**REQUIREMENT**.
Here is the task for the records below: repeat exactly the lines from the one with "Hacac adsorbed on" to the one with "CO₂ on the (111)", both included, and nothing else.
*** Opening RECORDS PROVIDED ***
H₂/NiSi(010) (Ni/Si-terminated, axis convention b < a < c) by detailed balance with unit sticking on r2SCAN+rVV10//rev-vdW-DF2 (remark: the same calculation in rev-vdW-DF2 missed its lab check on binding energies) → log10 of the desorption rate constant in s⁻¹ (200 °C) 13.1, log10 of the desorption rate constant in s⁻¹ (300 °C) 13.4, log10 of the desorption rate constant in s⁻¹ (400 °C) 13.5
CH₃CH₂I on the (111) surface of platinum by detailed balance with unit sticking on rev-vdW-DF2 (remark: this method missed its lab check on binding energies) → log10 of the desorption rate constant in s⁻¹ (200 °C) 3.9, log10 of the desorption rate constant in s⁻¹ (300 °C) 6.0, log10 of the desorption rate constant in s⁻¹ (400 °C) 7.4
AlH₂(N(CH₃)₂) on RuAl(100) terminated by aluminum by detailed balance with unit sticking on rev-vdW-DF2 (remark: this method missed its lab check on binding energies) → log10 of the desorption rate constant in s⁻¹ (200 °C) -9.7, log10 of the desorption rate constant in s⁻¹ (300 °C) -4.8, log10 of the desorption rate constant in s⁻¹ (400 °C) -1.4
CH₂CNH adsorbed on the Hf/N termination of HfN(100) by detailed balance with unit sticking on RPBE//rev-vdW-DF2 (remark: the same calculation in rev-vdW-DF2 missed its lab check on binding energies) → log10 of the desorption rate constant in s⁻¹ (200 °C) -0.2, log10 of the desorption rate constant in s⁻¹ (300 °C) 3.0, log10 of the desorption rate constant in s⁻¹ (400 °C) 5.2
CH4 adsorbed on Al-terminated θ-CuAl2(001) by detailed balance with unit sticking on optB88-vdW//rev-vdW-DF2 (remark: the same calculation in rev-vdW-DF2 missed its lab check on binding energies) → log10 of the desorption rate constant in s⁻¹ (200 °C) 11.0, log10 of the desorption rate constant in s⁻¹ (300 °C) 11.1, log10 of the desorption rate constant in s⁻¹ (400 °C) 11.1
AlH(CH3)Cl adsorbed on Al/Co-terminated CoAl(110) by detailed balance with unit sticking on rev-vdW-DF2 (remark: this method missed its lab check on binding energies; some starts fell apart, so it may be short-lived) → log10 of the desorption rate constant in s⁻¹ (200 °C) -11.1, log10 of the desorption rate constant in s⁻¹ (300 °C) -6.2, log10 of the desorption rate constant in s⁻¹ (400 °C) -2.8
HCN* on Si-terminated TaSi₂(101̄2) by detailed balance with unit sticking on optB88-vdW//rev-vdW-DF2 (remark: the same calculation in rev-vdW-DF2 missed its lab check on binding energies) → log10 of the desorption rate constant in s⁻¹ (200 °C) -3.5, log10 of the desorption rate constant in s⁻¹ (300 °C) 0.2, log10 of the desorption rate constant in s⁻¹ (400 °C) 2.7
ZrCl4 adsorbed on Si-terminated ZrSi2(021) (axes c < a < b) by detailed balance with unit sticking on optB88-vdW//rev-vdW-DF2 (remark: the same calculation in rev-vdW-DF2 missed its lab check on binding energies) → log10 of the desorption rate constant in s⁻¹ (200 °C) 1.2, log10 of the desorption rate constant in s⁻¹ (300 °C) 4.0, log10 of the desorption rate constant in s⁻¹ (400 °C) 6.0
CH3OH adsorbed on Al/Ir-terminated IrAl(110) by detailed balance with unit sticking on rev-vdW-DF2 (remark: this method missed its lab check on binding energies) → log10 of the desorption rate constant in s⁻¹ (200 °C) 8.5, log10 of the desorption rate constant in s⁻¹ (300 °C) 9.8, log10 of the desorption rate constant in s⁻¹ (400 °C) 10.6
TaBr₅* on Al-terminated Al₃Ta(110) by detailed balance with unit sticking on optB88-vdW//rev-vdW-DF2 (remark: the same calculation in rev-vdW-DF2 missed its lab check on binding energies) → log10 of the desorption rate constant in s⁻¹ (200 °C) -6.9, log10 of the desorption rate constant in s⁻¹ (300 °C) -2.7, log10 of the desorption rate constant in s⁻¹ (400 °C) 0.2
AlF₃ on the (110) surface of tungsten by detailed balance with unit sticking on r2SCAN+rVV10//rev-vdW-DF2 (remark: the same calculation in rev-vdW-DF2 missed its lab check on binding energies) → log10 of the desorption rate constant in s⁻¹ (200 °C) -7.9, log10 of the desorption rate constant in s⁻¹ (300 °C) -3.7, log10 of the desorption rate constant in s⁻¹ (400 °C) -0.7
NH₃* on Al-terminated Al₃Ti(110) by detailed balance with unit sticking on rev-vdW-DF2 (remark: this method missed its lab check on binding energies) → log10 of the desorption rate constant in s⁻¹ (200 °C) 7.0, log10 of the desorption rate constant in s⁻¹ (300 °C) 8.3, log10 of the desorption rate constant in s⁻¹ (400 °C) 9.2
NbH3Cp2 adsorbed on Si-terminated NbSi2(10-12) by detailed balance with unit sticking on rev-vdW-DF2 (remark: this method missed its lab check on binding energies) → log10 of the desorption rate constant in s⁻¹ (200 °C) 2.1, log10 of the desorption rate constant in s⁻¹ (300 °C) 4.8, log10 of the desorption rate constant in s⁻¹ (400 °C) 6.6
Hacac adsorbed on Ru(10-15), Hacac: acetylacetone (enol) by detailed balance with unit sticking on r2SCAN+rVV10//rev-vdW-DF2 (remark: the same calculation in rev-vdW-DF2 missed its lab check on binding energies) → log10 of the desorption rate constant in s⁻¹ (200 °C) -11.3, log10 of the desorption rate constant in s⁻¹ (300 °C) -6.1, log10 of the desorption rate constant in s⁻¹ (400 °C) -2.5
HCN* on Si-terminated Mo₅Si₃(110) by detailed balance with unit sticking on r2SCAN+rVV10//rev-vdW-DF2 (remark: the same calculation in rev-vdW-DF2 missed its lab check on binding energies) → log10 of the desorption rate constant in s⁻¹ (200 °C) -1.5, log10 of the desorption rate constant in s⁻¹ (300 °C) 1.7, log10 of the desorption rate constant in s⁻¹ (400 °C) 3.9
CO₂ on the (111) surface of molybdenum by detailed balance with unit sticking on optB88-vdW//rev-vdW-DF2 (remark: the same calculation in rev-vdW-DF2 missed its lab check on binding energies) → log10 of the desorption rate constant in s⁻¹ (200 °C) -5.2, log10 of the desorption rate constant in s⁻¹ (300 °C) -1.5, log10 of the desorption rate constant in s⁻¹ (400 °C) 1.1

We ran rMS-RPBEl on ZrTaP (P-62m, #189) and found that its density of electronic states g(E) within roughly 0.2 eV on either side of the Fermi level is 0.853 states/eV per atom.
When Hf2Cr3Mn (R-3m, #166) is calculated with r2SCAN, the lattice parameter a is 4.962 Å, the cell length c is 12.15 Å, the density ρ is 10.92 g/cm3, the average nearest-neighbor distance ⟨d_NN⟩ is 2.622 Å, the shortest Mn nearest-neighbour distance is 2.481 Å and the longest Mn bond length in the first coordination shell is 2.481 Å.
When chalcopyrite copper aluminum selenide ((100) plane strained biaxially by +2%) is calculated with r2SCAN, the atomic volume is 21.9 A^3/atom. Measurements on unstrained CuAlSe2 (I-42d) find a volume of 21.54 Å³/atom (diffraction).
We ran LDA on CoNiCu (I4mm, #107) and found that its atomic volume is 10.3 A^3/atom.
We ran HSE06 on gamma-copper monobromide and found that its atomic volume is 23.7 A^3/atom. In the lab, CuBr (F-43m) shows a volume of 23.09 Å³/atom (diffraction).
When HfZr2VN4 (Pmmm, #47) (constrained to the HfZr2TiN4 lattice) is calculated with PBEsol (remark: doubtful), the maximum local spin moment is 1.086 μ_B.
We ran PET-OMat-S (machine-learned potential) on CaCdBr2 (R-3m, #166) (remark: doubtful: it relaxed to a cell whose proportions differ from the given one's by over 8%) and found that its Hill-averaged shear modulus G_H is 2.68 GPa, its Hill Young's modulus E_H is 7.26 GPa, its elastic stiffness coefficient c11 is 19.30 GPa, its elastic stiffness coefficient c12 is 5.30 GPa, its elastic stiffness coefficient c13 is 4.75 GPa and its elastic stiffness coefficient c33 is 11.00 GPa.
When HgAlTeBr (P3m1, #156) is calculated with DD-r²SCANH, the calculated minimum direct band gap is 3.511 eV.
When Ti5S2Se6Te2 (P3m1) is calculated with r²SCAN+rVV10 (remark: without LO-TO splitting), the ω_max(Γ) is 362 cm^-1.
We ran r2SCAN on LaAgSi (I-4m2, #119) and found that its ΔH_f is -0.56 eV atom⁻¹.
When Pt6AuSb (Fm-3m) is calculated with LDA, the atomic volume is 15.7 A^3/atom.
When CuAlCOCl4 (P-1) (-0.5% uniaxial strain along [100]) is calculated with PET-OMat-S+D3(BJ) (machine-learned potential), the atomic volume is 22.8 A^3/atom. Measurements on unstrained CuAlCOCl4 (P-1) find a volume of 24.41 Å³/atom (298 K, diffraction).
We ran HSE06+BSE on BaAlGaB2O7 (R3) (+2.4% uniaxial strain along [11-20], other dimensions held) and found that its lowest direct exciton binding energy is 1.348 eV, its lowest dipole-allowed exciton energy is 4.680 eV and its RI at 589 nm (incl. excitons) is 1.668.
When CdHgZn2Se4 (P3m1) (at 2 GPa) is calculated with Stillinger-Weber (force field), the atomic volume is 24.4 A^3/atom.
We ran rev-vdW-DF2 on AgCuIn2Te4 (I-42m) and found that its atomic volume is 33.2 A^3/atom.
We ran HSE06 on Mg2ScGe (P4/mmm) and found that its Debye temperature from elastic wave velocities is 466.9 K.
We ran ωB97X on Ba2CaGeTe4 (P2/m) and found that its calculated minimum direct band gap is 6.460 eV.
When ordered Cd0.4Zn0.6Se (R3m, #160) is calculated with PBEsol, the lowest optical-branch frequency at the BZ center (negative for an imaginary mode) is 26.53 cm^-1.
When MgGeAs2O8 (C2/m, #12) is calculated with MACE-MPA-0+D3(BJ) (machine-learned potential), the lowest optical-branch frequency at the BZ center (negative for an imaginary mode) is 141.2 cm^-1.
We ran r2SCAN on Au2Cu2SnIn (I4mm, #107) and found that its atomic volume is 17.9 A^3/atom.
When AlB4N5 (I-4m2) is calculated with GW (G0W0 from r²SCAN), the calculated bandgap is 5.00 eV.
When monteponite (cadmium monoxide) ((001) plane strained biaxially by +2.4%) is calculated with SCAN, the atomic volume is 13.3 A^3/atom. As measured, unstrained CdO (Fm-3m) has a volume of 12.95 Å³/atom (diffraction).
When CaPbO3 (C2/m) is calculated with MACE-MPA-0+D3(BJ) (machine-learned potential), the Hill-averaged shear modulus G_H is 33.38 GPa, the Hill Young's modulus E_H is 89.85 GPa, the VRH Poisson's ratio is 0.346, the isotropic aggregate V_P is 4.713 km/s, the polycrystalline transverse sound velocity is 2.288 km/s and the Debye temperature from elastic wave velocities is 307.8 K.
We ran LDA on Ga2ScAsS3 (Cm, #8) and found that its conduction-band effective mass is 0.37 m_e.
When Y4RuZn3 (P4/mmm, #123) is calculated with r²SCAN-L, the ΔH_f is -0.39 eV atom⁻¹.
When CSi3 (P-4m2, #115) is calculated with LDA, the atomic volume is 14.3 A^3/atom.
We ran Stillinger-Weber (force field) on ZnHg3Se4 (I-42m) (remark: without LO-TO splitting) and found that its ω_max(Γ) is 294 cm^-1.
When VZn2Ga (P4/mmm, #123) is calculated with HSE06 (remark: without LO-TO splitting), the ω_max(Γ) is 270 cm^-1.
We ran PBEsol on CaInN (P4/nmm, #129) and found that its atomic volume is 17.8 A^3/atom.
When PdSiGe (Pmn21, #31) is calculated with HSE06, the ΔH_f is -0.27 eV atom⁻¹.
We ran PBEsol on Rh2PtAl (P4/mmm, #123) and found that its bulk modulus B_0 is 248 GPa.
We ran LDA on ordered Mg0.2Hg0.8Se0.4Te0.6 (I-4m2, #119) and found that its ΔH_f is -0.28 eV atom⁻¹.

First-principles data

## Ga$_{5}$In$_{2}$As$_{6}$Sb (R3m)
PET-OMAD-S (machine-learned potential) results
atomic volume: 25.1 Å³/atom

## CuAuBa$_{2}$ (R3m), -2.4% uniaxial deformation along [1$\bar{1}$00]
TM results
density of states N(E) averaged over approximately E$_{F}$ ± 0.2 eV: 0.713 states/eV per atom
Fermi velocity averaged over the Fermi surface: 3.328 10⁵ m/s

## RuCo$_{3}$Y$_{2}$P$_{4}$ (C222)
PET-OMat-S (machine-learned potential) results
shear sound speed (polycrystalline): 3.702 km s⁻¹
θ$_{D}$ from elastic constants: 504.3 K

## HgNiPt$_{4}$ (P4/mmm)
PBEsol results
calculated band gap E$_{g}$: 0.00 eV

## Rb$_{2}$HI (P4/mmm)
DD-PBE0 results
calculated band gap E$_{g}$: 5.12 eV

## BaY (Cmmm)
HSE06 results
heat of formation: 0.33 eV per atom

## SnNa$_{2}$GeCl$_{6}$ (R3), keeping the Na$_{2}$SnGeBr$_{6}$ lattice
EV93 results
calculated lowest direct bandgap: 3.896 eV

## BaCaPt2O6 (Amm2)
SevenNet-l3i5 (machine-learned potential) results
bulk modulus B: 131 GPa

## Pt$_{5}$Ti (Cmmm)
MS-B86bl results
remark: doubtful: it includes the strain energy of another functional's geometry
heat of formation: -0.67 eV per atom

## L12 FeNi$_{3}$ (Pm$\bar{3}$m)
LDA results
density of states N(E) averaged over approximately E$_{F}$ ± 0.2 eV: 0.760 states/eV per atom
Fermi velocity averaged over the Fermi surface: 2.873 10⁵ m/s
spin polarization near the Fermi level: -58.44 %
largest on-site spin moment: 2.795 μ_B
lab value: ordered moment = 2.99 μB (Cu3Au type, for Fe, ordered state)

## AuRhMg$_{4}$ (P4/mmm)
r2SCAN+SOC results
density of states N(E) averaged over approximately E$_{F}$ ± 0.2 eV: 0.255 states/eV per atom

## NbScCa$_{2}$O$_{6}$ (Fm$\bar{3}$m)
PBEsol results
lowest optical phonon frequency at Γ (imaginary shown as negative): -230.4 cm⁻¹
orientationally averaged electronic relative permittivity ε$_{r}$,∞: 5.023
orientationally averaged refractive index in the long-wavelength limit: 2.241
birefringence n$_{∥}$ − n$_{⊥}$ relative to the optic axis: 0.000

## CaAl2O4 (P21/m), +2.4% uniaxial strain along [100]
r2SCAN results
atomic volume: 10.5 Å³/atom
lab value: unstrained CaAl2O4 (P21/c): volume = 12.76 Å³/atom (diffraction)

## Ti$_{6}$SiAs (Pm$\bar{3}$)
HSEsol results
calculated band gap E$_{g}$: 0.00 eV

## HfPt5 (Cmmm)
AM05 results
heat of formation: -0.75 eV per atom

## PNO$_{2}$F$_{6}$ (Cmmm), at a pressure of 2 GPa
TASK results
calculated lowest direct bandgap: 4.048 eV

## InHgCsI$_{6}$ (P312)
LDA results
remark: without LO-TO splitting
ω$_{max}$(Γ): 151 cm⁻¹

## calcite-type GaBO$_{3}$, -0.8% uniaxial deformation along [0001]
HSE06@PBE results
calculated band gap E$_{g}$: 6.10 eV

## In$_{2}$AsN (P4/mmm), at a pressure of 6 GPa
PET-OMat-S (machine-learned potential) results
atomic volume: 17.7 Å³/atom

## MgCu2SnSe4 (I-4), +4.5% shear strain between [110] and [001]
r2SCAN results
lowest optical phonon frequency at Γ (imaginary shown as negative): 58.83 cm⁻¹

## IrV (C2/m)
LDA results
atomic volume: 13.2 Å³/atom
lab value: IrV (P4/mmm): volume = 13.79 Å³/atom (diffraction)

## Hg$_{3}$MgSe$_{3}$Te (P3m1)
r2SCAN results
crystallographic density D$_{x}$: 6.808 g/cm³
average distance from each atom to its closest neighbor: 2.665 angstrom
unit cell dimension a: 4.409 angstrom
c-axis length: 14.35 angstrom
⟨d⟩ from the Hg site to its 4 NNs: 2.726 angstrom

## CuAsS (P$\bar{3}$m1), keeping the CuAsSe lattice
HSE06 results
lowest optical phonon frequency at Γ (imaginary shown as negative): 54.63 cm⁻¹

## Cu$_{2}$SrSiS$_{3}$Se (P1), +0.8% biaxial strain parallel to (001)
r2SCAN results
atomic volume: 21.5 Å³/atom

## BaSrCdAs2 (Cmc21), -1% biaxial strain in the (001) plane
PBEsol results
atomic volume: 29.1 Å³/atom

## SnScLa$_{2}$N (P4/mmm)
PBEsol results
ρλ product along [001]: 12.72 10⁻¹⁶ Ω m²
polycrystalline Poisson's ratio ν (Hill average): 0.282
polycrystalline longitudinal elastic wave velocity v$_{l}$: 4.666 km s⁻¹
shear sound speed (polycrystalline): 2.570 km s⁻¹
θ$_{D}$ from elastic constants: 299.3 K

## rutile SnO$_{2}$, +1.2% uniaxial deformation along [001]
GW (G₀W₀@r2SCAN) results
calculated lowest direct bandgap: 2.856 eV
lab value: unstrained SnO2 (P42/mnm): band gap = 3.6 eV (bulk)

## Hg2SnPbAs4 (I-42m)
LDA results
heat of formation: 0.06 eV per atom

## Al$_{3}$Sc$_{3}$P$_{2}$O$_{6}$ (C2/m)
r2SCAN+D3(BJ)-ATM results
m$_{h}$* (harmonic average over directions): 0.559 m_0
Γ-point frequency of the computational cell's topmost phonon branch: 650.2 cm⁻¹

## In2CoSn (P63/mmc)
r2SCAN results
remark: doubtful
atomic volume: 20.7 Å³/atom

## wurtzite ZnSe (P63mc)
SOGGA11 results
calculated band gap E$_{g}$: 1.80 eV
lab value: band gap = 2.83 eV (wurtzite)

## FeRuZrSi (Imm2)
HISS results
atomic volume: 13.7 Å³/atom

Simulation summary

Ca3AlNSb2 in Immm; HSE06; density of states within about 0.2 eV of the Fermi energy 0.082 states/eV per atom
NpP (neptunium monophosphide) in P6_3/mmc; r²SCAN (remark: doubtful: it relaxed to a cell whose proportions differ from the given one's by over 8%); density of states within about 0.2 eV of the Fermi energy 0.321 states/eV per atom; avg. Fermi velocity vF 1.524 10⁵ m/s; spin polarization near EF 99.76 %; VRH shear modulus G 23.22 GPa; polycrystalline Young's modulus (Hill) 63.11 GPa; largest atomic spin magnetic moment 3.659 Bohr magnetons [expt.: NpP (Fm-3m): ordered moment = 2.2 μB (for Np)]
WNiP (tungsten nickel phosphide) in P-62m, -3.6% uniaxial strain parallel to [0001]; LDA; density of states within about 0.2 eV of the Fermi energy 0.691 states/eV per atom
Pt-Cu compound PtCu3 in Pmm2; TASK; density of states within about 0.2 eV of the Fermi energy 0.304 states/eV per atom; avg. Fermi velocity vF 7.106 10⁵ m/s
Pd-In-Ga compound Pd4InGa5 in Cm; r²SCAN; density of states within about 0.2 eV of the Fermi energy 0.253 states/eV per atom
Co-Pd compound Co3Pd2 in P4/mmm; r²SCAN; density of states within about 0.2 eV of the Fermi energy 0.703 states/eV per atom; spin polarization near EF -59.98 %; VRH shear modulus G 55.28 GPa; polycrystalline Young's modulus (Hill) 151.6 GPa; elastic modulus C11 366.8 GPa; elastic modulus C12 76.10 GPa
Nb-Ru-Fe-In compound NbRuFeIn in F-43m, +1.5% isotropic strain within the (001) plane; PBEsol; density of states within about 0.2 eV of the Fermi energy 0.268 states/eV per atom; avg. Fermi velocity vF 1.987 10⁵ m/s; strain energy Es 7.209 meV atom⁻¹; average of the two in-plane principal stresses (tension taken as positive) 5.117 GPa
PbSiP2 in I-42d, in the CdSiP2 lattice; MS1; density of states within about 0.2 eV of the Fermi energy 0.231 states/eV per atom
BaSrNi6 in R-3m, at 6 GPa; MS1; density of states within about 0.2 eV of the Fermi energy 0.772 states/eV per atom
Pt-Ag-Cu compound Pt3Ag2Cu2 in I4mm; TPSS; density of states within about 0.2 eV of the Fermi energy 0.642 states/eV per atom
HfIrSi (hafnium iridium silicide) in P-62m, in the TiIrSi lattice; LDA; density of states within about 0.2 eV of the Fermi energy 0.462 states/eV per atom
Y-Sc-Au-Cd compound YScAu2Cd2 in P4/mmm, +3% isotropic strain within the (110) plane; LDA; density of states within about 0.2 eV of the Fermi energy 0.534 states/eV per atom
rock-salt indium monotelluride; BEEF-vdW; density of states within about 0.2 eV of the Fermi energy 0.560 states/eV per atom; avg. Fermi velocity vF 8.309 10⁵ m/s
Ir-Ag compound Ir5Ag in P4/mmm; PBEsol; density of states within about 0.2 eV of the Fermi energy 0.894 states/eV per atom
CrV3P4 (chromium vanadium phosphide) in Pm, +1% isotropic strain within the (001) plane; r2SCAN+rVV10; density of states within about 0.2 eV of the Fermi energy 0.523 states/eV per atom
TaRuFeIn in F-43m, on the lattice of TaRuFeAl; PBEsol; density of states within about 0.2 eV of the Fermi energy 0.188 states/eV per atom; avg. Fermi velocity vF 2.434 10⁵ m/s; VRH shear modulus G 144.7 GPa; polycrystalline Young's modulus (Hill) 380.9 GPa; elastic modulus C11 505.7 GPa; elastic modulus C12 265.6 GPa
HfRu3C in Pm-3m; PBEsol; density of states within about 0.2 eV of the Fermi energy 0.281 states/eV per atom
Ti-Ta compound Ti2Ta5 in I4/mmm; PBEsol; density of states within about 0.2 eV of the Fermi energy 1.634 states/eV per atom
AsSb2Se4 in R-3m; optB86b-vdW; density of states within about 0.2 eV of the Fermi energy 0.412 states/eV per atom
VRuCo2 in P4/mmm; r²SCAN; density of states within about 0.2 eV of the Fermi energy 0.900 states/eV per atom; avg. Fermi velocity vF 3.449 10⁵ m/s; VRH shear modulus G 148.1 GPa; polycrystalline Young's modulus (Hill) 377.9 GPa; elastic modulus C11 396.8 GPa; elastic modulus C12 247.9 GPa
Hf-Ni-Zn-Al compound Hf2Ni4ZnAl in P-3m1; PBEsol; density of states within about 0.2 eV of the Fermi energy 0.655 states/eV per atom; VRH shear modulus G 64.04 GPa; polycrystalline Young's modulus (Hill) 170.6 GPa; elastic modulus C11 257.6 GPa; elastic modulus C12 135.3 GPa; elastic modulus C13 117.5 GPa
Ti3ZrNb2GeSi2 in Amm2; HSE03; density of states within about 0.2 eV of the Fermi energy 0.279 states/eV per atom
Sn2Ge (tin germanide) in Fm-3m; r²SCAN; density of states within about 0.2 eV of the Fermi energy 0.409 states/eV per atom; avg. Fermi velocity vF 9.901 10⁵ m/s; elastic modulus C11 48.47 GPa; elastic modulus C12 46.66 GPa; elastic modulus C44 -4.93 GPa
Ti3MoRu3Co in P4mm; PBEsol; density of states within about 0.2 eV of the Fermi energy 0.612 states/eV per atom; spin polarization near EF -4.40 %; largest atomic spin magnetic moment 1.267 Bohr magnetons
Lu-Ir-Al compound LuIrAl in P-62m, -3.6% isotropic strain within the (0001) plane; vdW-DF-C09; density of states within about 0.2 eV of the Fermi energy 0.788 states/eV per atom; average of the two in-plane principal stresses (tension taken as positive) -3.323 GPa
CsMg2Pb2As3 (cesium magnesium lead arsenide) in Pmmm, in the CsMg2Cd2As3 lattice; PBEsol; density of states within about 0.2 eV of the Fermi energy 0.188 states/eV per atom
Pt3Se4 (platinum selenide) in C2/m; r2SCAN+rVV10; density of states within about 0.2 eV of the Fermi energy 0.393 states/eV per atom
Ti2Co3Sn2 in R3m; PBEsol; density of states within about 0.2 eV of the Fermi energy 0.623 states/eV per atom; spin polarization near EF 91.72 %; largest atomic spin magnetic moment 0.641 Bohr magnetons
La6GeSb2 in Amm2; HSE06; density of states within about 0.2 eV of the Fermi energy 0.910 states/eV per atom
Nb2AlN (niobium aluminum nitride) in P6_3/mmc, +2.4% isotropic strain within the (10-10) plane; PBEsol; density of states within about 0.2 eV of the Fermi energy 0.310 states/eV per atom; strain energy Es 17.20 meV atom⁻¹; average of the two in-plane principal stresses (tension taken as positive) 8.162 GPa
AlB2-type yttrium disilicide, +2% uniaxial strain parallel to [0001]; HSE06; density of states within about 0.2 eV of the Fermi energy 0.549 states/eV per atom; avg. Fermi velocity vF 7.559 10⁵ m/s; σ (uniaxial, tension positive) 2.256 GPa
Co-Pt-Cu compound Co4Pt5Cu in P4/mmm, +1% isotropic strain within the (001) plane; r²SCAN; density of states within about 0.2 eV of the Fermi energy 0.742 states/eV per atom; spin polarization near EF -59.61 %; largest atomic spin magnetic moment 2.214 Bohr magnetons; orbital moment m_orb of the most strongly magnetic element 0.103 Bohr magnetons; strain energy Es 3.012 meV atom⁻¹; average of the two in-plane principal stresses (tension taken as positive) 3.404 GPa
*** Closing RECORDS PROVIDED ***
**FINAL ANSWER**.
Hacac adsorbed on Ru(10-15), Hacac: acetylacetone (enol) by detailed balance with unit sticking on r2SCAN+rVV10//rev-vdW-DF2 (remark: the same calculation in rev-vdW-DF2 missed its lab check on binding energies) → log10 of the desorption rate constant in s⁻¹ (200 °C) -11.3, log10 of the desorption rate constant in s⁻¹ (300 °C) -6.1, log10 of the desorption rate constant in s⁻¹ (400 °C) -2.5
HCN* on Si-terminated Mo₅Si₃(110) by detailed balance with unit sticking on r2SCAN+rVV10//rev-vdW-DF2 (remark: the same calculation in rev-vdW-DF2 missed its lab check on binding energies) → log10 of the desorption rate constant in s⁻¹ (200 °C) -1.5, log10 of the desorption rate constant in s⁻¹ (300 °C) 1.7, log10 of the desorption rate constant in s⁻¹ (400 °C) 3.9
CO₂ on the (111) surface of molybdenum by detailed balance with unit sticking on optB88-vdW//rev-vdW-DF2 (remark: the same calculation in rev-vdW-DF2 missed its lab check on binding energies) → log10 of the desorption rate constant in s⁻¹ (200 °C) -5.2, log10 of the desorption rate constant in s⁻¹ (300 °C) -1.5, log10 of the desorption rate constant in s⁻¹ (400 °C) 1.1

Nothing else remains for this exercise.